CWA members turned out for 12,000 volunteer shifts and spent the weeks leading up to Nov. 4 talking one-on-one with co-workers, staffing phone banks and canvassing neighborhoods. Across 25 states, more than 4,000 CWA activists knocked on doors, leafleted thousands of worksites and made 100,000 phone calls.
Unfortunately, many of the important issues in the 2014 elections weren't heard, as the $4 billion spent in this cycle produced a staggering number of attack ads and little debate on the major concerns of everyday Americans.
That's why, starting today, CWA activists are turning their attention to stopping the Trans-Pacific Partnership (TPP), a dangerous trade deal that threatens our jobs, communities and the environment.
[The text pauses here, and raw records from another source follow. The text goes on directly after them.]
DFT results

We ran r²SCAN+rVV10 on orthorhombic PbEr2Se4 (Pnma) and found that its Er–Se nearest-neighbor distance is 2.77 angstrom and its Pb–Se nearest-neighbor distance is 3.06 angstrom.
When cubic cadmium nickel oxide (Cd<sub>6</sub>NiO<sub>8</sub>) (Fm-3m, No. 225) is calculated with r²SCAN+U, the Ni–O nearest-neighbor distance is 1.91 angstrom and the Cd–O nearest-neighbor distance is 2.31 angstrom.
When NbPt4 (Imma) is calculated with r2SCAN meta-GGA, the Nb–Pt nearest-neighbor distance is 2.69 angstrom and the d<sub>NN</sub>(Pt–Pt) is 2.69 angstrom.
We ran r2SCAN meta-GGA on Ra2MgB6O12 (R-3) and found that its B–O nearest-neighbor distance is 1.32 angstrom, its Mg–O nearest-neighbor distance is 2.13 angstrom and its Ra–O nearest-neighbor distance is 2.83 angstrom.
We ran r²SCAN+U on monoclinic AgMn<sub>6</sub>(P<sub>3</sub>O<sub>10</sub>)(P<sub>2</sub>O<sub>7</sub>)<sub>2</sub> (P2<sub>1</sub>/m, No. 11) and found that its P–O nearest-neighbor distance is 1.50 angstrom, its Mn–O nearest-neighbor distance is 2.08 angstrom and its Ag–O nearest-neighbor distance is 2.41 angstrom.
When triclinic LiFeV(P<sub>2</sub>O<sub>7</sub>)<sub>2</sub> (P1, No. 1) is calculated with r²SCAN+U, the P–O nearest-neighbor distance is 1.49 angstrom, the V–O nearest-neighbor distance is 1.85 angstrom, the Li–O nearest-neighbor distance is 1.91 angstrom and the Fe–O nearest-neighbor distance is 1.97 angstrom.
When tetragonal Pt<sub>3</sub>AuZn<sub>2</sub> intermetallic (P4/mmm, No. 123) is calculated with r2SCAN meta-GGA, the Pt–Zn nearest-neighbor distance is 2.62 angstrom and the d<sub>NN</sub>(Au–Au) is 2.86 angstrom.
When monoclinic CdTa(BF<sub>4</sub>)F<sub>6</sub> (P2<sub>1</sub>/c, No. 14) is calculated with r2SCAN meta-GGA, the B–F nearest-neighbor distance is 1.40 angstrom, the Ta–F nearest-neighbor distance is 1.86 angstrom and the Cd–F nearest-neighbor distance is 2.28 angstrom.
We ran r²SCAN+rVV10 on Ba6BiSb2Br3 (C2/m) and found that its Ba–Sb nearest-neighbor distance is 3.41 angstrom, its Ba–Bi nearest-neighbor distance is 3.44 angstrom and its Ba–Br nearest-neighbor distance is 3.50 angstrom.
We ran r2SCAN meta-GGA on Rb2NpO3 (Cmc21) and found that its Np–O nearest-neighbor distance is 2.03 angstrom and its Rb–O nearest-neighbor distance is 2.81 angstrom.
We ran r2SCAN meta-GGA on tetragonal Sc<sub>5</sub>NiAg<sub>4</sub> intermetallic (P4/mmm, No. 123) and found that its Sc–Ni nearest-neighbor distance is 2.78 angstrom and its Sc–Ag nearest-neighbor distance is 2.94 angstrom.
When monoclinic RbLi2(IO3)3 (P21/c) is calculated with r2SCAN meta-GGA, the I–O nearest-neighbor distance is 1.80 angstrom, the Li–O nearest-neighbor distance is 1.91 angstrom and the Rb–O nearest-neighbor distance is 2.91 angstrom.
We ran r2SCAN meta-GGA on tetragonal Ca<sub>2</sub>MgAu<sub>7</sub> intermetallic (P-4m2, No. 115) and found that its d<sub>NN</sub>(Au–Au) is 2.69 angstrom, its Mg–Au nearest-neighbor distance is 2.81 angstrom and its Ca–Au nearest-neighbor distance is 3.07 angstrom.
We ran r2SCAN meta-GGA on monoclinic La<sub>6</sub>IrPt<sub>5</sub> intermetallic (C2/m, No. 12) and found that its La–Ir nearest-neighbor distance is 2.92 angstrom and its La–Pt nearest-neighbor distance is 2.99 angstrom.
We ran r2SCAN meta-GGA on monoclinic sodium samarium thulium oxide (Na<sub>3</sub>SmTm<sub>2</sub>O<sub>6</sub>) (C2/m, No. 12) and found that its Tm–O nearest-neighbor distance is 2.25 angstrom, its Sm–O nearest-neighbor distance is 2.34 angstrom and its Na–O nearest-neighbor distance is 2.44 angstrom.
When orthorhombic MnCo<sub>6</sub>Al<sub>5</sub> intermetallic (Cmmm, No. 65) is calculated with r2SCAN meta-GGA, the Co–Al nearest-neighbor distance is 2.45 angstrom and the Mn–Co nearest-neighbor distance is 2.46 angstrom.
We ran r2SCAN meta-GGA on Sc5Zr3 (Pmm2) and found that its Sc–Zr nearest-neighbor distance is 3.19 angstrom, its d<sub>NN</sub>(Zr–Zr) is 3.20 angstrom and its d<sub>NN</sub>(Sc–Sc) is 3.21 angstrom.
When V3Pd5 (Cmmm) is calculated with r2SCAN meta-GGA, the V–Pd nearest-neighbor distance is 2.65 angstrom.
When FeIr (Cm) is calculated with r2SCAN meta-GGA, the Fe–Ir nearest-neighbor distance is 2.55 angstrom.
When tetragonal La<sub>2</sub>ThPN<sub>5</sub> (I4/mcm, No. 140) is calculated with r2SCAN meta-GGA, the P–N nearest-neighbor distance is 1.65 angstrom, the La–N nearest-neighbor distance is 2.49 angstrom and the Th–N nearest-neighbor distance is 2.76 angstrom.
We ran r²SCAN+rVV10 on orthorhombic Rb<sub>2</sub>AgBi intermetallic (Cmcm, No. 63) and found that its Ag–Bi nearest-neighbor distance is 2.77 angstrom and its Rb–Bi nearest-neighbor distance is 3.75 angstrom.
When Ca2La3Pd4 (P21/c) is calculated with r2SCAN meta-GGA, the d<sub>NN</sub>(Pd–Pd) is 2.82 angstrom, the La–Pd nearest-neighbor distance is 2.94 angstrom and the Ca–Pd nearest-neighbor distance is 3.16 angstrom.
We ran r²SCAN+rVV10 on rhombohedral Ba<sub>8</sub>Ag<sub>3</sub>Au intermetallic (R-3m, No. 166) and found that its Ba–Au nearest-neighbor distance is 3.26 angstrom and its Ba–Ag nearest-neighbor distance is 3.32 angstrom.
We ran r²SCAN+rVV10 on KLiAgI3 (P21/m) and found that its Li–I nearest-neighbor distance is 2.74 angstrom, its Ag–I nearest-neighbor distance is 2.86 angstrom and its K–I nearest-neighbor distance is 3.49 angstrom.
When Y4P3S (I4/mmm) is calculated with r2SCAN meta-GGA, the Y–P nearest-neighbor distance is 2.78 angstrom and the Y–S nearest-neighbor distance is 2.82 angstrom.
We ran r2SCAN meta-GGA on monoclinic Sr<sub>2</sub>RhAg intermetallic (P2<sub>1</sub>/m, No. 11) and found that its Rh–Ag nearest-neighbor distance is 2.73 angstrom and its Sr–Rh nearest-neighbor distance is 3.16 angstrom.
When triclinic C<sub>13</sub>H<sub>9</sub>Cl<sub>2</sub>N<sub>5</sub>O<sub>2</sub>S (P-1, No. 2) is calculated with r²SCAN+rVV10, the C–Cl nearest-neighbor distance is 1.72 angstrom.
We ran r2SCAN meta-GGA on Cs2LiAgF4 (I-4) and found that its Li–F nearest-neighbor distance is 1.88 angstrom, its Ag–F nearest-neighbor distance is 2.30 angstrom and its Cs–F nearest-neighbor distance is 2.88 angstrom.
When CaCo6Ge6 (Immm) is calculated with r2SCAN meta-GGA, the Co–Ge nearest-neighbor distance is 2.41 angstrom, the d<sub>NN</sub>(Ge–Ge) is 2.44 angstrom and the Ca–Ge nearest-neighbor distance is 2.71 angstrom.
When cubic HfRhCuGa intermetallic (F-43m, No. 216) is calculated with r2SCAN meta-GGA, the Cu–Ga nearest-neighbor distance is 2.70 angstrom and the Hf–Rh nearest-neighbor distance is 2.70 angstrom.
We ran r2SCAN meta-GGA on tetragonal TmNi2Ge2 (I4/mmm) and found that its Ni–Ge nearest-neighbor distance is 2.32 angstrom and its Tm–Ge nearest-neighbor distance is 3.09 angstrom.
We ran r2SCAN meta-GGA on tetragonal ZrCr<sub>2</sub> intermetallic (I4<sub>1</sub>/amd, No. 141) and found that its d<sub>NN</sub>(Cr–Cr) is 2.57 angstrom and its Zr–Cr nearest-neighbor distance is 2.93 angstrom.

It could potentially give big business new powers to undermine important laws and regulations created to protect us from them.
Kicking off a week of action next week, CWA will join with millions of environmental, community and human rights activists in fighting against "fast track," or Trade Promotion Authority, that would finalize the agreement without any debate or amendments. We'll be demanding that the White House and Congress put its citizens before the corporate and financial interests that already define and dominate the global economy.
We hope that the White House listens to the Democrats in Congress and the populist base. Republicans should also take heed – their activists also oppose fast track and the TPP.
CWA President Larry Cohen talked about TPP with MSNBC host Ed Schultz on Election Day. Watch it here.
This negative election cycle has resulted in Republican control of the House and Senate, but it's clear that the "Party of No" won't provide the leadership and direction the American people want. We will continue to stand up and fight back as we build the new populism of the 21st century.
TPP Update
Activists Urge Congress to Say No to TPP "Fast Track"
CWA activists and allies today delivered to Congressional leaders, including House Speaker John Boehner (R-OH), and Senate Finance Committee Chairman Ron Wyden (D-OR), a petition with more than 600,000 signatures opposing "Fast Track" authority for the proposed Trans-Pacific Partnership deal.
A broad coalition of labor, environmental and consumer groups told Wyden, whose committee is writing the rules for fast track – or Trade Promotion Authority – that the TPP deserves considerable scrutiny that would be short-circuited by fast tracking it.
Boxes containing a petition with more than 600,000 signatures of people opposing "Fast Track" authority for the proposed Trans-Pacific Partnership deal.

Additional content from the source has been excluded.